Ryan Smyth of the Edmonton Oilers was benched.

ByAllan Muir

If there ever was any doubt about the ability of Edmonton's coach Ralph Krueger to handle the challenges posed by the NHL, he answered them today with the decision to bench franchise legend Ryan Smyth for tonight's home game against Dallas.

That call carries even more weight in a young, impressionable room than his decision to plant struggling defender Ryan Whitney in the press box on Sunday. And that's why it was absolutely the right move to make.

Smyth signed a two-year, $4.5 million deal over the summer. Expectations were realistic for the 36-year-old, but considerably higher than the one goal and two points he's delivered through 12 games.

But this isn't about his meek offensive contributions.Truth is, Smyth has played miserably more nights than not. Jonathan Willis of the Edmonton Journal called Smyth "the worst player on the ice" after Sunday's win over Columbus, and he wasn't wrong. Smyth is playing stupid, lazy hockey of late, the complete antithesis of what the industrious winger has typically brought to the copper-and-blue.

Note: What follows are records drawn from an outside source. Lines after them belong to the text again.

Simulation summary

## CdHg2Zn2Te5 (space group Imm2, #44)
PBE results
energy of mixing ΔE_mix (reference states: Cd3Zn2Te5 and Hg3Zn2Te5, both in space group Imm2): 1.321 meV per atom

Computed values

β-Ge3N4 (P63/m), started as P63
functional: SevenNet-l3i5+D3(BJ) (machine-learned potential)
structural energy difference relative to the P63/m form: 0.00 meV per atom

First-principles data

MACE-MPA-0+D3(BJ) (machine-learned potential) predicts that AgLiNb₂O₆ [R3, rhombohedral] has an E_form of -2.29 eV/atom. r²SCAN gives ScPb2SbO6 [P4/mmm] (at 6 GPa) a computed band gap of 2.70 eV. PET-OMat-S (machine-learned potential) predicts that MnCo₄Ni₃ [P-4m2, tetragonal] has an elastic modulus C44 of 127.3 GPa. PET-OMat-S (machine-learned potential) gives FeCo₆Pt [P4/mmm, tetragonal] a V/N of 11.6 Å³ per atom. MACE-MPA-0+D3(BJ) (machine-learned potential) predicts that GaSbCl₃I₃ [P3, trigonal] has an E_form of -0.93 eV/atom. PBE gives AsMnO₃ [I4mm, tetragonal] (remark: doubtful: it includes the strain energy of another functional's geometry) an E_form of -1.07 eV/atom. PBEsol predicts that rock-salt InSb [Fm-3m] (remark: doubtful) has a Fermi velocity averaged over the Fermi surface of 10.27 10⁵ m/s. PET-OMat-S (machine-learned potential) predicts that Ge3Si7 [R3m] has an elastic modulus C44 of 51.09 GPa, a Voigt-Reuss-Hill Poisson ratio ν_VRH of 0.205, a theoretical Vickers hardness (Hv, empirical model) of 8.559 GPa, a longitudinal sound velocity vl (polycrystalline) of 6.877 km/s, a shear sound speed (polycrystalline) of 4.187 km/s and a Debye temperature from elastic constants of 496.9 K. LDA predicts that Cd2SSe [P3m1] (+1.6% biaxial strain in the (10-10) plane) has a computed band gap of 0.21 eV. LDA predicts that CoIn₃ [P4₂/mnm, tetragonal] has a V/N of 19.4 Å³ per atom. In the lab, it shows a volume of 20.68 Å³/atom (diffraction). PBEsol predicts that GdAlO₃ (gadolinium aluminate) [R-3c, rhombohedral] has a net magnetic moment μ of 1.40 μB per atom. PBE predicts that TaNb₃N₄ [C2, monoclinic] (C2 ordering, 44% unlike pairs) (remark: doubtful: it includes the strain energy of another functional's geometry) has an E_form of -1.16 eV/atom. PBE gives Ba4AlSn3 [Pmm2] (+3.6% biaxial strain in the (001) plane) a V/N of 41.7 Å³ per atom. WC gives CoSe (cobalt(II) selenide) [P6₃/mmc, hexagonal] a density of electronic states g(E) within roughly 0.2 eV on either side of the Fermi level of 0.927 states/eV per atom and a Fermi velocity averaged over the Fermi surface of 3.239 10⁵ m/s. PBE gives Sr2HfTiO6 [Pmm2] (remark: doubtful: it includes the strain energy of another functional's geometry) an E_form of -3.27 eV/atom. PBE predicts that AgZn₂InSe₄ [I-42m, tetragonal] (P = 0.5 GPa) has a length of lattice vector a of 5.911 angstrom, a c-axis length of 11.84 angstrom, a density of 5.372 g cm⁻³, a mean nearest-neighbour distance of 2.529 angstrom and an average of the 4 shortest interatomic distances from the Ag site of 2.634 angstrom. HSE06@PBE gives Cs₂SnICl₅ [I4mm, tetragonal] ((100) biaxial strain, ε∥ = +3%, ε⊥ = 0) a computed band gap of 2.78 eV. PET-OMat-S (machine-learned potential) gives GaAlAsSb [R3m] an incompressibility of 52 GPa. LDA predicts that Ba₆PbSnO₂ [P4/mmm, tetragonal] has an E_form of -1.57 eV/atom. PBE+D3(BJ) predicts that TiVI6 [P-31m] (+1% uniaxial strain along [0001]) has a length of lattice vector a of 6.956 angstrom, a c-axis length of 6.536 angstrom, a density of 5.215 g cm⁻³, a mean nearest-neighbour distance of 2.757 angstrom, a shortest I nearest-neighbour distance of 2.757 angstrom and a maximum distance from I to its first-shell neighbors of 2.760 angstrom. r2SCAN+D3(BJ)-ATM gives In6PAs5 [P3m1] an E_form of -0.37 eV/atom. PBEsol predicts that CsScBr₂Cl [P4/mmm, tetragonal] (ε_biax = +2.25% in the (110) plane) has a V/N of 29.8 Å³ per atom. r²SCAN gives FeCoPdNi [Pmmm, orthorhombic] a net magnetic moment μ of 1.46 μB per atom. Measurements on Fe0.25Co0.25Ni0.25Pd0.25 (alloy, Fm-3m) find a saturation moment per atom of 1.478 μB (magnetization isotherm at 50 K). PBE gives AlGa₃O₆ [Cm, monoclinic] (ε_biax = +1% in the (010) plane) an electron effective mass m* of 0.26 m_e.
DFT results

formula  system  method  remark  E_ads of the molecule (negative = bound) [eV]
amorphous SiO2 surface with an OH density of 4.1 nm⁻²  (ethylcyclopentadienyl)(pyrrolyl)ruthenium adsorbed on a full inhibitor layer of acetic acid (bound by AcOH + OH* → C2H3O2* + H2O; 3.4 per nm²), less one molecule per cell,, surface cell area 1.45 nm²  HSE06-D3(BJ)//r²SCAN+rVV10  not checked against measurements; one patch of a glass that a learned potential made; the slab has a lower form  -1.14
{"formula": "wurtzite gallium mononitride", "case": "As atom occupying a Ga lattice site, charge +1, spin 1/2, about C3v symmetry, nucleus: N with 1 As at 1.91 Å and 3 Ga at 1.99 to 2.01 Å, 3.36 Å from the atom with the most spin, mean of 3 alike", "xc": "hybrid DFT (HSE06)", "remark": "this charge is never the stable one", "smallest-magnitude principal value of the ¹⁴N hyperfine tensor [MHz]": 42.5, "¹⁴N HFC principal value Aii (second largest in magnitude) [MHz]": 42.5, "A(¹⁴N) principal value (largest in magnitude) [MHz]": 58.7, "core-polarization correction to the ¹⁴N Fermi-contact hyperfine coupling [MHz]": -4.49}
{"formula": "beta-trisilicon tetranitride", "case": "Pt in an interstitial position, charge +1, spin 1/2, about Ci symmetry, nucleus: N with 3 Si at 1.77 Å and 1 Pt at 2.40 Å, 2.4 Å from the atom with the most spin, mean of 4 alike", "xc": "hybrid DFT (HSE06)", "smallest-magnitude principal value of the ¹⁴N hyperfine tensor [MHz]": 13.7, "¹⁴N HFC principal value Aii (second largest in magnitude) [MHz]": 13.8, "A(¹⁴N) principal value (largest in magnitude) [MHz]": 26.1, "core-polarization correction to the ¹⁴N Fermi-contact hyperfine coupling [MHz]": -3.69}
{"formula": "wurtzite aluminium nitride", "case": "pair made of an O atom occupying a N lattice site and a missing N atom, charge +1, spin 1/2, about Cs symmetry, nucleus: N with 4 Al at 1.88 to 1.90 Å, 3.56 Å from the atom with the most spin, mean of 2 alike", "xc": "hybrid DFT (HSE06)", "smallest-magnitude principal value of the ¹⁴N hyperfine tensor [MHz]": 10.2, "¹⁴N HFC principal value Aii (second largest in magnitude) [MHz]": 10.2, "A(¹⁴N) principal value (largest in magnitude) [MHz]": 14.2, "core-polarization correction to the ¹⁴N Fermi-contact hyperfine coupling [MHz]": -1.01}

Simulation summary

Within r2SCAN+D3(BJ)+SOC, Nb4SnAuC2 (C2/m) (remark: doubtful: it includes the strain energy of another functional's geometry) is found to have an energy of mixing from Nb2AuC and Nb2SnC in the P63/mmc structure of -45.95 meV/atom.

{"compound": "GeHfO3", "space_group": "R3m", "method": "SevenNet-0 (machine-learned potential)", "single-crystal elastic constant C44 [GPa]": 39.09, "polycrystalline Poisson's ratio ν (Hill average)": 0.321, "longitudinal wave speed cL in a polycrystal [km/s]": 4.935, "vt (polycrystal) [km/s]": 2.535, "elastic-constant Debye temperature TD [K]": 348.4}
{"compound": "AlCuFeTi", "space_group": "F-43m", "method": "GGA-PBEsol", "single-crystal elastic constant C44 [GPa]": 102.9, "polycrystalline Poisson's ratio ν (Hill average)": 0.327, "longitudinal wave speed cL in a polycrystal [km/s]": 6.436, "vt (polycrystal) [km/s]": 3.264, "elastic-constant Debye temperature TD [K]": 468.7}
{"compound": "AlTiCl6", "space_group": "R-3", "method": "MACE-MPA-0 (machine-learned potential)", "single-crystal elastic constant C44 [GPa]": 32.14, "maximum zone-centre vibrational frequency of the computational cell [1/cm]": 308.7, "polycrystalline Poisson's ratio ν (Hill average)": 0.167, "longitudinal wave speed cL in a polycrystal [km/s]": 4.891, "vt (polycrystal) [km/s]": 3.093, "elastic-constant Debye temperature TD [K]": 358.3}
{"compound": "BaMg6Ag3Au", "space_group": "P-6m2", "method": "PET-OMAD-S (machine-learned potential)", "single-crystal elastic constant C44 [GPa]": 26.56, "maximum zone-centre vibrational frequency of the computational cell [1/cm]": 257.4, "mixing energy relative to BaMg6Ag4 and BaMg6Au4 in the P-6m2 structure [meV per atom]": -14.41, "polycrystalline Poisson's ratio ν (Hill average)": 0.309, "longitudinal wave speed cL in a polycrystal [km/s]": 3.755, "vt (polycrystal) [km/s]": 1.976}
{"compound": "GaB3N3P", "space_group": "P3m1", "method": "PET-OMAD-S (machine-learned potential)", "single-crystal elastic constant C44 [GPa]": 145.3, "polycrystalline Poisson's ratio ν (Hill average)": 0.237, "Vickers hardness predicted by an empirical model [GPa]": 22.36, "longitudinal wave speed cL in a polycrystal [km/s]": 10.09, "vt (polycrystal) [km/s]": 5.925, "elastic-constant Debye temperature TD [K]": 953.7}
{"compound": "Mg2SrF6", "space_group": "P-31m", "method": "SevenNet-0 (machine-learned potential)", "single-crystal elastic constant C44 [GPa]": 34.62, "maximum zone-centre vibrational frequency of the computational cell [1/cm]": 427.5, "polycrystalline Poisson's ratio ν (Hill average)": 0.305, "longitudinal wave speed cL in a polycrystal [km/s]": 5.543, "vt (polycrystal) [km/s]": 2.936, "elastic-constant Debye temperature TD [K]": 403.7}
{"compound": "Cu4Ni4Pt", "space_group": "I4/mmm", "method": "MACE-MPA-0 (machine-learned potential)", "single-crystal elastic constant C44 [GPa]": 105.9, "polycrystalline Poisson's ratio ν (Hill average)": 0.323, "longitudinal wave speed cL in a polycrystal [km/s]": 4.946, "vt (polycrystal) [km/s]": 2.531, "elastic-constant Debye temperature TD [K]": 369.1}
{"compound": "Co5Pd", "space_group": "P4/mmm", "method": "SevenNet-l3i5 (machine-learned potential)", "single-crystal elastic constant C44 [GPa]": 112.6, "polycrystalline Poisson's ratio ν (Hill average)": 0.314, "longitudinal wave speed cL in a polycrystal [km/s]": 5.152, "vt (polycrystal) [km/s]": 2.683, "elastic-constant Debye temperature TD [K]": 391.8}
{"compound": "CdSnO3", "space_group": "R3c", "method": "MACE-MPA-0 (machine-learned potential)", "single-crystal elastic constant C44 [GPa]": 66.46, "polycrystalline Poisson's ratio ν (Hill average)": 0.302, "longitudinal wave speed cL in a polycrystal [km/s]": 5.722, "vt (polycrystal) [km/s]": 3.045, "elastic-constant Debye temperature TD [K]": 432.6, "lab value": "CdSnO3 (perovskite structure, Pnma): longitudinal speed of sound = 6.33 km/s (polycrystal), transverse speed of sound = 3.38 km/s (polycrystal)"}
{"compound": "TiW4", "space_group": "I4/m", "method": "EAM (force field)", "single-crystal elastic constant C44 [GPa]": 140.0, "polycrystalline Poisson's ratio ν (Hill average)": 0.277, "longitudinal wave speed cL in a polycrystal [km/s]": 5.099, "vt (polycrystal) [km/s]": 2.834, "elastic-constant Debye temperature TD [K]": 371.5}
{"compound": "NiCo7", "space_group": "Fm-3m", "method": "GGA-PBEsol", "single-crystal elastic constant C44 [GPa]": 163.7, "largest local magnetic moment (spin contribution) [μB]": 1.665, "polycrystalline Poisson's ratio ν (Hill average)": 0.304}
{"compound": "AuCa2Sr", "space_group": "P4mm", "method": "PET-MAD-S 1.6 (machine-learned potential)", "single-crystal elastic constant C44 [GPa]": 15.66, "polycrystalline Poisson's ratio ν (Hill average)": 0.257, "longitudinal wave speed cL in a polycrystal [km/s]": 3.292, "vt (polycrystal) [km/s]": 1.883, "elastic-constant Debye temperature TD [K]": 190.6}
{"compound": "Al2Cu2Co", "space_group": "I4mm", "method": "MACE-MPA-0 (machine-learned potential)", "single-crystal elastic constant C44 [GPa]": 99.38, "polycrystalline Poisson's ratio ν (Hill average)": 0.344}
{"compound": "Al3Ru2Mg", "space_group": "P4/mmm", "method": "SevenNet-l3i5 (machine-learned potential)", "single-crystal elastic constant C44 [GPa]": 43.57, "polycrystalline Poisson's ratio ν (Hill average)": 0.324, "longitudinal wave speed cL in a polycrystal [km/s]": 5.665, "vt (polycrystal) [km/s]": 2.890, "elastic-constant Debye temperature TD [K]": 388.7}
{"compound": "AlFe5V4", "space_group": "P4/mmm", "method": "PET-OMat-S (machine-learned potential)", "single-crystal elastic constant C44 [GPa]": 87.45, "polycrystalline Poisson's ratio ν (Hill average)": 0.328, "longitudinal wave speed cL in a polycrystal [km/s]": 6.401, "vt (polycrystal) [km/s]": 3.237, "elastic-constant Debye temperature TD [K]": 474.2}
{"compound": "Sn2CuAuPd", "space_group": "P3m1", "method": "MACE-MPA-0 (machine-learned potential)", "single-crystal elastic constant C44 [GPa]": 15.30, "polycrystalline Poisson's ratio ν (Hill average)": 0.423, "longitudinal wave speed cL in a polycrystal [km/s]": 3.248, "vt (polycrystal) [km/s]": 1.189, "elastic-constant Debye temperature TD [K]": 149.7}
{"compound": "ZnCo2Y3", "space_group": "P4/mmm", "method": "PET-OMat-S (machine-learned potential)", "single-crystal elastic constant C44 [GPa]": 28.09, "polycrystalline Poisson's ratio ν (Hill average)": 0.320, "longitudinal wave speed cL in a polycrystal [km/s]": 4.141, "vt (polycrystal) [km/s]": 2.131, "elastic-constant Debye temperature TD [K]": 261.1}
{"compound": "AuPtSc", "space_group": "I4mm", "method": "PET-OMat-S (machine-learned potential)", "single-crystal elastic constant C44 [GPa]": 49.64, "polycrystalline Poisson's ratio ν (Hill average)": 0.367}
{"compound": "PtFeHf2Sb2", "space_group": "I-42d", "method": "PET-OMat-S (machine-learned potential)", "single-crystal elastic constant C44 [GPa]": 68.54, "polycrystalline Poisson's ratio ν (Hill average)": 0.284, "longitudinal wave speed cL in a polycrystal [km/s]": 4.444, "vt (polycrystal) [km/s]": 2.442, "elastic-constant Debye temperature TD [K]": 297.9}
{"compound": "ordered Ba0.5Sr0.5SnF6", "space_group": "R-3m", "method": "PET-MAD-S 1.6 (machine-learned potential)", "single-crystal elastic constant C44 [GPa]": 17.74, "maximum zone-centre vibrational frequency of the computational cell [1/cm]": 589.9, "polycrystalline Poisson's ratio ν (Hill average)": 0.345, "longitudinal wave speed cL in a polycrystal [km/s]": 4.179, "vt (polycrystal) [km/s]": 2.031, "elastic-constant Debye temperature TD [K]": 279.1}
{"compound": "CaY2Au3", "space_group": "P4/mmm", "method": "PET-OMat-S (machine-learned potential)", "single-crystal elastic constant C44 [GPa]": 24.16, "polycrystalline Poisson's ratio ν (Hill average)": 0.332, "longitudinal wave speed cL in a polycrystal [km/s]": 3.190, "vt (polycrystal) [km/s]": 1.599, "elastic-constant Debye temperature TD [K]": 185.5}
{"compound": "Al3GaCo3", "space_group": "R-3m", "method": "SevenNet-l3i5 (machine-learned potential)", "single-crystal elastic constant C44 [GPa]": 55.19, "polycrystalline Poisson's ratio ν (Hill average)": 0.307, "longitudinal wave speed cL in a polycrystal [km/s]": 6.308, "vt (polycrystal) [km/s]": 3.329, "elastic-constant Debye temperature TD [K]": 469.2}
{"compound": "Zn2Co3Nb2", "space_group": "R-3m", "method": "MACE-MPA-0 (machine-learned potential)", "single-crystal elastic constant C44 [GPa]": 35.76, "polycrystalline Poisson's ratio ν (Hill average)": 0.337, "longitudinal wave speed cL in a polycrystal [km/s]": 5.289, "vt (polycrystal) [km/s]": 2.621, "elastic-constant Debye temperature TD [K]": 360.6}
{"compound": "Ca3Mg3In2", "space_group": "P-62m", "method": "PET-OMat-S (machine-learned potential)", "single-crystal elastic constant C44 [GPa]": 23.43, "polycrystalline Poisson's ratio ν (Hill average)": 0.252, "longitudinal wave speed cL in a polycrystal [km/s]": 4.331, "vt (polycrystal) [km/s]": 2.494, "elastic-constant Debye temperature TD [K]": 265.4}
{"compound": "ordered Cs2S0.5Te0.5", "space_group": "R-3m", "method": "r²SCAN", "single-crystal elastic constant C44 [GPa]": 5.40, "polycrystalline Poisson's ratio ν (Hill average)": 0.351, "longitudinal wave speed cL in a polycrystal [km/s]": 2.245, "vt (polycrystal) [km/s]": 1.075, "elastic-constant Debye temperature TD [K]": 96.08}
{"compound": "Cu4Si", "space_group": "I4/m", "method": "PET-OMat-S (machine-learned potential)", "single-crystal elastic constant C44 [GPa]": 64.58, "polycrystalline Poisson's ratio ν (Hill average)": 0.366, "longitudinal wave speed cL in a polycrystal [km/s]": 4.960, "vt (polycrystal) [km/s]": 2.278, "elastic-constant Debye temperature TD [K]": 334.7}
{"compound": "CaNiSiGe2", "space_group": "I4mm", "method": "MACE-MPA-0 (machine-learned potential)", "single-crystal elastic constant C44 [GPa]": 37.38, "polycrystalline Poisson's ratio ν (Hill average)": 0.317, "longitudinal wave speed cL in a polycrystal [km/s]": 4.951, "vt (polycrystal) [km/s]": 2.563, "elastic-constant Debye temperature TD [K]": 326.2}
{"compound": "Ag2BeCl4", "space_group": "I-42m", "method": "r²SCAN", "single-crystal elastic constant C44 [GPa]": 2.52, "maximum zone-centre vibrational frequency of the computational cell [1/cm]": 530.6, "polycrystalline Poisson's ratio ν (Hill average)": 0.459, "longitudinal wave speed cL in a polycrystal [km/s]": 2.534, "vt (polycrystal) [km/s]": 0.701, "elastic-constant Debye temperature TD [K]": 80.54}
{"compound": "YLi3As2", "space_group": "P-3m1", "method": "PET-MAD-S 1.6 (machine-learned potential)", "single-crystal elastic constant C44 [GPa]": 45.33, "polycrystalline Poisson's ratio ν (Hill average)": 0.189, "longitudinal wave speed cL in a polycrystal [km/s]": 5.269, "vt (polycrystal) [km/s]": 3.263, "elastic-constant Debye temperature TD [K]": 412.8}
{"compound": "AlGaBa", "space_group": "P4/nmm", "method": "GGA-PBEsol", "single-crystal elastic constant C44 [GPa]": 19.42, "polycrystalline Poisson's ratio ν (Hill average)": 0.189, "longitudinal wave speed cL in a polycrystal [km/s]": 3.481, "vt (polycrystal) [km/s]": 2.156, "elastic-constant Debye temperature TD [K]": 236.7}
{"compound": "WRh3Al2", "space_group": "P4/mmm", "method": "PET-OMat-S (machine-learned potential)", "single-crystal elastic constant C44 [GPa]": 149.4, "polycrystalline Poisson's ratio ν (Hill average)": 0.262, "longitudinal wave speed cL in a polycrystal [km/s]": 6.030, "vt (polycrystal) [km/s]": 3.425, "elastic-constant Debye temperature TD [K]": 471.1}
{"compound": "NbZr2Si2", "space_group": "P4/mbm", "method": "SevenNet-l3i5 (machine-learned potential)", "single-crystal elastic constant C44 [GPa]": 75.06, "maximum zone-centre vibrational frequency of the computational cell [1/cm]": 421.3, "polycrystalline Poisson's ratio ν (Hill average)": 0.299, "longitudinal wave speed cL in a polycrystal [km/s]": 6.262, "vt (polycrystal) [km/s]": 3.352, "elastic-constant Debye temperature TD [K]": 426.1}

His on-ice value is diminishing, but it was his sudden propensity for picking up brain-dead penalties that brought the issue to a head. Though Willis took greater issue with a pair of slashing penalties that Smyth committed against the Jackets, I'd say the 10-minute misconduct he earned against Detroit was the real sin. Smyth was binned after yapping at the officials in the wake of a perfectly fine call.

I get it. He's a frustrated player, but he's not some high-strung kid. He's a veteran with a very specific role: teach the young, promising future of the team not just how to win, but how to play the game the right way. In that light, his pointless, selfish outburst was a dereliction of duty.

"We had an open, honest conversation with everything on the table," Krueger said after the benching was announced. "We expect a gritty reaction from him."

Krueger might get it. He might not. But in benching Smyth, the coach is sending a very loud message to the rest of the team. It's about accountability. About a higher standard for an organization that has accepted mediocrity, or less, for too long.